To participate in the Intelligent Community process, a community steering committee was formed that included public sector, private sector and not for profit representatives. The submission for 2007 was created by a committee that included public sector, private sector and not for profit representatives.
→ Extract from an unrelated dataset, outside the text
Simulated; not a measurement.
{"material": "YSb on InGaAs₂(110)", "family": "semiconductors under one contact", "design": {"semiconductor": "InGaAs2", "face": "(110)", "contact": "YSb"}, "name": "YSb on InGaAs₂(110)", "semiconductor": "InGaAs2", "semiconductor_face": "(110)", "contact": "YSb", "contact_structure": "rock salt", "contact_space_group": "Fm-3m", "spin": "none, so any magnetic order is left out", "terminating_element": null, "segregated_element": null, "method": "Periodic cells of alternating semiconductor and contact, each with two interfaces and its own orientation of the contact, which takes the strain. The learned potential PET-MAD chose each cell's endings and arrangement. Our DFT code then relaxed all but the semiconductor's middle in r²SCAN (PAW, 480 eV). A barrier joins r²SCAN's Fermi level to the bulk's HSE06 band edges through the electrostatic potential in that middle, with spin–orbit coupling in the valence edge. It and the interface energy are means of the cell's two interfaces. The interface energy is against the bulk semiconductor and the strained contact, whose strain energy is the learned potential's, at the chemical potentials given, which are in the middle of any range that is left free, and against the pure element for any added atoms. That with no reservoir has each cell at the potentials that favour it least, of those that the two crystals allow with the difference between the two mixed elements held as given. A relaxation has settled once its forces are under 0.12 eV/Å and the next step promises under 0.03 eV, or once they are under 0.35 eV/Å and two steps have gained under 0.03 eV.", "check_against_measurements": {"summary": "The calculated electron barriers were compared with 84 published values, for cleanly laid metals and a few silicides on 16 semiconductors, and their difference between two semiconductors under one contact was 0.42 eV off (root mean square), or 0.38 eV without two partly finished cases. Diamond, SiC, GaN and ZnO were then set aside, as their barriers had been 0.6 to 1.2 eV off in separate checks of changing the contact, and on the other eleven it was 0.30 eV off, against 0.58 eV for predicting none, with barriers that were 0.16 eV too low on average, and nearly 0.4 eV on ZnS, ZnTe and CdTe. The difference between two contacts on one III–V crystal was worse than predicting none, and so was that between two nitrides or other such compounds on Si or Ge. On Ge, counting a later comparison, six of the seven contacts that were calculated under 0.35 eV measure 0.49 to 0.60. The ordered alloys, InAs, GaSb, AlSb, AlP, BP, BAs, BeTe, CdSe, the polar faces of CdS, compound contacts on any of these but Si and Ge, hole barriers, interface energies and the effect of changing the face are unchecked.", "properties": {"electron barrier": {"bar": "missed, with an error in a change of 0.42 eV, against a bar of 0.40 and 1.50 for predicting no change, once two partly finished cases are counted", "least_change_taken_as_resolved": "0.45 eV"}}, "failed": {"a barrier's change between two contacts on one III–V crystal": "an error in a change of 0.22 eV, against a bar of 0.40 and 0.17 for predicting no change", "a barrier's change between two nitrides or other such compounds on Si or Ge": "an error in a change of 0.36 eV, against a bar of 0.40 and 0.26 for predicting no change"}}, "notes": ["arsenic's chemical potential is against its layers as r²SCAN relaxed them, which lie much further apart than in grey arsenic", "every interface is clean and at 0 K; the search lets the outer 3 to 4 Å of each crystal mix, which for a reactive metal can take up most or all of the contact, as that may be only 11 Å thick", "the search is short and can miss the lowest arrangement, and the barriers have no image lowering or band bending", "the k-mesh is shifted to leave out the zone's centre, so states at a band's very edge aren't sampled; a negative barrier means that the Fermi level lies in the band, and its size is rough", "VASP supplied the band edges' small steps from the k-mesh to the true extrema, and the spin–orbit shift", "the two mixed elements' chemical potentials differ as the energies of formation of InAs and GaAs do, or as nearly as the contact allows", "InGaAs₂ is an ordered crystal, which stands for the alloy with equal parts"], "caution": "Some of these results are doubtful; see the notes after them.", "electron_barrier_eV": -0.17, "hole_barrier_eV": 0.69, "hse06_band_gap_eV": 0.52, "interface_energy_J_per_m2": -0.59, "interface_energy_with_no_reservoir_J_per_m2": 0.68, "values_are": "means over the cells", "cells_without_a_result": 0, "barrier_standard_error_eV": 0.14, "barrier_standard_error_is": "from the 0.14 eV by which such a contact's cells usually scatter", "chemical_potentials_against_the_elements_eV": {"In": -0.36, "Ga": -0.49, "As": -0.36, "Y": -1.42, "Sb": -1.42}, "cells": [{"contact_face": "(110)", "contact_strains_percent": [-4.7, -5.4], "area_angstrom2": 49.2, "formula": "As28Ga13In13Sb8Y13", "electron_barrier_eV": -0.17, "hole_barrier_eV": 0.69, "interface_energy_J_per_m2": -0.59, "rough_electron_barriers_at_the_semiconductors_upper_and_lower_faces_from_the_field_in_its_middle_eV": [-0.06, -0.28], "k_mesh": [4, 4, 1], "largest_force_eV_per_angstrom": 0.045, "relaxation_settled": true, "thickest_mixed_layer_angstrom": 2.2, "contact_atoms": 21, "contact_atoms_over_3.6_angstrom_from_the_semiconductors": 12, "structure_from_the_learned_potential": {"lattice_angstrom": [[4.154, 5.92, 0.0], [-4.154, 5.92, 0.0], [-1.924, -0.613, 39.814]], "species": ["Sb", "Sb", "Y", "Y", "As", "As", "Y", "Y", "As", "As", "Ga", "In", "As", "In", "In", "As", "Ga", "Ga", "As", "As", "As", "In", "As", "In", "Ga", "As", "Ga", "As", "As", "In", "As", "In", "Ga", "As", "Ga", "As", "As", "In", "As", "In", "Ga", "As", "Ga", "As", "As", "As", "In", "In", "Ga", "Ga", "As", "As", "In", "Ga", "Ga", "Y", "As", "As", "In", "Y", "Y", "As", "As", "Y", "Y", "Sb", "Sb", "Y", "Y", "Sb", "Sb", "Y", "Y", "Sb", "Sb"], "cartesian_positions_angstrom": [[2.066, 7.982, -15.952], [-2.059, 7.982, -15.952], [-2.087, 5.027, -15.754], [2.1, 5.027, -15.753], [0.006, 4.952, -13.857], [0.006, 10.876, -13.754], [0.003, 2.08, -13.731], [0.004, 7.993, -13.692], [-2.132, 7.475, -11.632], [2.143, 7.474, -11.631], [0.008, 11.804, -11.452], [0.005, 5.774, -11.357], [0.004, 10.492, -9.37], [-2.044, 8.848, -9.41], [2.051, 8.848, -9.409], [0.004, 4.448, -9.156], [0.003, 11.852, -7.266], [0.003, 5.949, -7.2], [-2.066, 7.293, -7.298], [2.074, 7.293, -7.298], [0.0, 10.478, -5.193], [-2.077, 8.88, -5.193], [0.0, 4.557, -5.193], [-2.077, 2.96, -5.193], [-4.154, 5.92, -3.116], [-2.077, 7.283, -3.116], [0.0, 5.92, -3.116], [2.077, 7.283, -3.116], [0.0, 10.478, -1.038], [-2.077, 8.88, -1.038], [0.0, 4.557, -1.038], [-2.077, 2.96, -1.038], [-4.154, 5.92, 1.038], [-2.077, 7.283, 1.038], [0.0, 5.92, 1.038], [2.077, 7.283, 1.038], [0.0, 10.478, 3.116], [-2.077, 8.88, 3.116], [0.0, 4.557, 3.116], [-2.077, 2.96, 3.116], [-4.154, 5.92, 5.193], [-2.077, 7.283, 5.193], [0.0, 5.92, 5.193], [2.077, 7.283, 5.193], [0.012, 4.504, 7.185], [-0.03, 10.486, 7.278], [2.041, 8.914, 7.221], [-2.06, 8.791, 7.398], [-0.036, 5.916, 9.164], [0.054, 11.801, 9.37], [2.107, 7.246, 9.263], [-2.078, 7.316, 9.693], [0.08, 3.927, 11.036], [0.008, 10.3, 11.331], [1.249, 8.215, 11.298], [-1.792, 7.441, 12.771], [-1.956, 4.594, 12.829], [2.22, 4.343, 12.91], [2.244, 7.035, 13.348], [0.2, 10.334, 14.902], [0.104, 4.408, 14.892], [0.248, 1.476, 14.902], [0.095, 7.377, 15.005], [2.24, 7.368, 16.994], [-1.914, 7.369, 17.073], [2.224, 4.418, 17.125], [-1.921, 4.403, 17.17], [0.149, 10.329, 19.438], [0.163, 4.408, 19.441], [0.141, 1.45, 19.327], [0.175, 7.37, 19.328], [-1.918, 7.364, 21.599], [2.235, 7.37, 21.626], [2.233, 4.408, 21.7], [-1.922, 4.409, 21.703]]}, "structure_relaxed_in_r2scan": {"lattice_angstrom": [[4.154, 5.92, 0.0], [-4.154, 5.92, 0.0], [-1.925, -0.624, 39.792]], "species": ["Sb", "Sb", "Y", "Y", "As", "As", "Y", "Y", "As", "As", "Ga", "In", "As", "In", "In", "As", "Ga", "Ga", "As", "As", "As", "In", "As", "In", "Ga", "As", "Ga", "As", "As", "In", "As", "In", "Ga", "As", "Ga", "As", "As", "In", "As", "In", "Ga", "As", "Ga", "As", "As", "As", "In", "In", "Ga", "Ga", "As", "As", "In", "Ga", "Ga", "Y", "As", "As", "In", "Y", "Y", "As", "As", "Y", "Y", "Sb", "Sb", "Y", "Y", "Sb", "Sb", "Y", "Y", "Sb", "Sb"], "cartesian_positions_angstrom": [[2.068, 7.984, -15.933], [-2.062, 7.984, -15.933], [-2.089, 5.03, -15.766], [2.095, 5.03, -15.767], [0.003, 4.953, -13.832], [0.002, 10.876, -13.723], [0.003, 2.101, -13.734], [0.003, 7.999, -13.705], [-2.132, 7.455, -11.612], [2.142, 7.456, -11.613], [0.004, 11.802, -11.44], [0.005, 5.769, -11.353], [0.003, 10.499, -9.352], [-2.045, 8.849, -9.412], [2.051, 8.85, -9.412], [0.003, 4.453, -9.14], [0.002, 11.851, -7.266], [0.003, 5.95, -7.203], [-2.067, 7.295, -7.292], [2.072, 7.295, -7.292], [0.0, 10.478, -5.193], [-2.077, 8.88, -5.193], [0.0, 4.557, -5.193], [-2.077, 2.96, -5.193], [-4.154, 5.92, -3.116], [-2.077, 7.283, -3.116], [0.0, 5.92, -3.116], [2.077, 7.283, -3.116], [0.0, 10.478, -1.038], [-2.077, 8.88, -1.038], [0.0, 4.557, -1.038], [-2.077, 2.96, -1.038], [-4.154, 5.92, 1.038], [-2.077, 7.283, 1.038], [0.0, 5.92, 1.038], [2.077, 7.283, 1.038], [0.0, 10.478, 3.116], [-2.077, 8.88, 3.116], [0.0, 4.557, 3.116], [-2.077, 2.96, 3.116], [-4.154, 5.92, 5.193], [-2.077, 7.283, 5.193], [0.0, 5.92, 5.193], [2.077, 7.283, 5.193], [0.021, 4.516, 7.166], [-0.029, 10.492, 7.265], [2.051, 8.922, 7.233], [-2.061, 8.797, 7.401], [-0.021, 5.96, 9.146], [0.074, 11.817, 9.364], [2.132, 7.274, 9.269], [-2.073, 7.332, 9.671], [0.131, 4.072, 11.082], [0.012, 10.284, 11.317], [1.208, 8.145, 11.321], [-1.81, 7.415, 12.785], [-1.966, 4.54, 12.829], [2.234, 4.34, 12.913], [2.253, 7.06, 13.399], [0.182, 10.318, 14.914], [0.124, 4.394, 14.901], [0.274, 1.445, 14.906], [0.066, 7.348, 14.99], [2.234, 7.343, 17.002], [-1.922, 7.338, 17.115], [2.221, 4.386, 17.126], [-1.917, 4.374, 17.15], [0.151, 10.312, 19.415], [0.157, 4.392, 19.425], [0.135, 1.431, 19.335], [0.177, 7.352, 19.335], [-1.92, 7.353, 21.597], [2.233, 7.357, 21.623], [2.234, 4.394, 21.68], [-1.925, 4.394, 21.683]]}}], "notes_on_the_results": {"notes": ["in cell 1 the two interfaces together are rich in the semiconductor's anions, as the search could choose among a face's endings and add atoms; a real contact with fewer to draw on could have another barrier", "at electron barriers under 0.17 eV the Fermi level is inside r²SCAN's own conduction band, whose electrons may hold the barrier up", "in its cell the two crystals have mixed, so the interface isn't abrupt: the barrier there is that of the mixed layer found, and not of the contact's own crystal and face, and the interface energy includes the heat of that reaction, as far as this thin cell and short search let it go", "the search could add or remove atoms at the chemical potentials given, as if from a reservoir, and the interface energy includes what that gained; had the two crystals been their only source, with pure elements left over or the alloy's proportions shifted, the same cells would give 0.68 J/m², or less if those elements reacted in turn", "the calculated gap is 0.2 to 0.4 eV narrower than the measured one"]}, "run_times": ["structure search with the learned potential PET-MAD, 3 runs (75 to 105 atoms): 255 to 469 s each on 16 vCPUs (AMD EPYC, Intel Xeon).", "r²SCAN relaxation in our DFT code (75 atoms): 46 s on 16 vCPUs (AMD EPYC).", "r²SCAN single point in our DFT code (75 atoms): 189 s on 16 vCPUs (AMD EPYC)."]}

This included:

Intelligent Waterloo Leadership Group:
Jim Balsillie, RIM (Honourary Chair)
David Johnston, President, University of Waterloo
Waterloo Mayor Brenda Halloran

Intelligent Waterloo Committee Members:
Simon Farbrother, Chief Administrative Officer, City of Waterloo (Chair)
Waterloo City Councillor Mark Whaley
Steve McCartney, President, Atria Networks
Colleen Fitzpatrick, Centre for International Governance Innovation
Don Cowan, David R. Cheriton School of Computer Science, Computer Systems Group, UW
Doug Muholland, Computer Systems Group, UW
Shirley Fenton, Waterloo Institute for Health Informatics Research, UW
Cathy Matyas, Waterloo Public Library
Catherine Rosenberg, Department of Electrical Engineering and Computer Engineering, and the Centre for Wireless Research, UW
Steve Farlow, Wilfrid Laurier University
Linda Fegan, Canada’s Technology Triangle Inc
Mike McKeever, Waterloo Public Library
Ken McLaughlin, University of Waterloo
Ellen Jones, Waterloo Public Library
Trudy Beaulne, Social Planning Council of Kitchener Waterloo
Vic Degutis, Waterloo Catholic District School Board 
Bruce Hawkins, City of Waterloo
Garry Bezruki, City of Waterloo
Marlene Coffey, City of Waterloo
Patti McKague, City of Waterloo
Elaine Nesbitt, City of Waterloo

“This recognition is recognition for the countless ways that organizations, businesses and individuals have leveraged technology and broadband in innovative and leading ways throughout this community,” said Simon Farbrother, CAO and Chair of Waterloo’s Intelligent Community Committee. “The success of our intelligent community comes in part from the commitment of our committee to research, understand and articulate how extensive our collective use of technology and broadband is in this region.”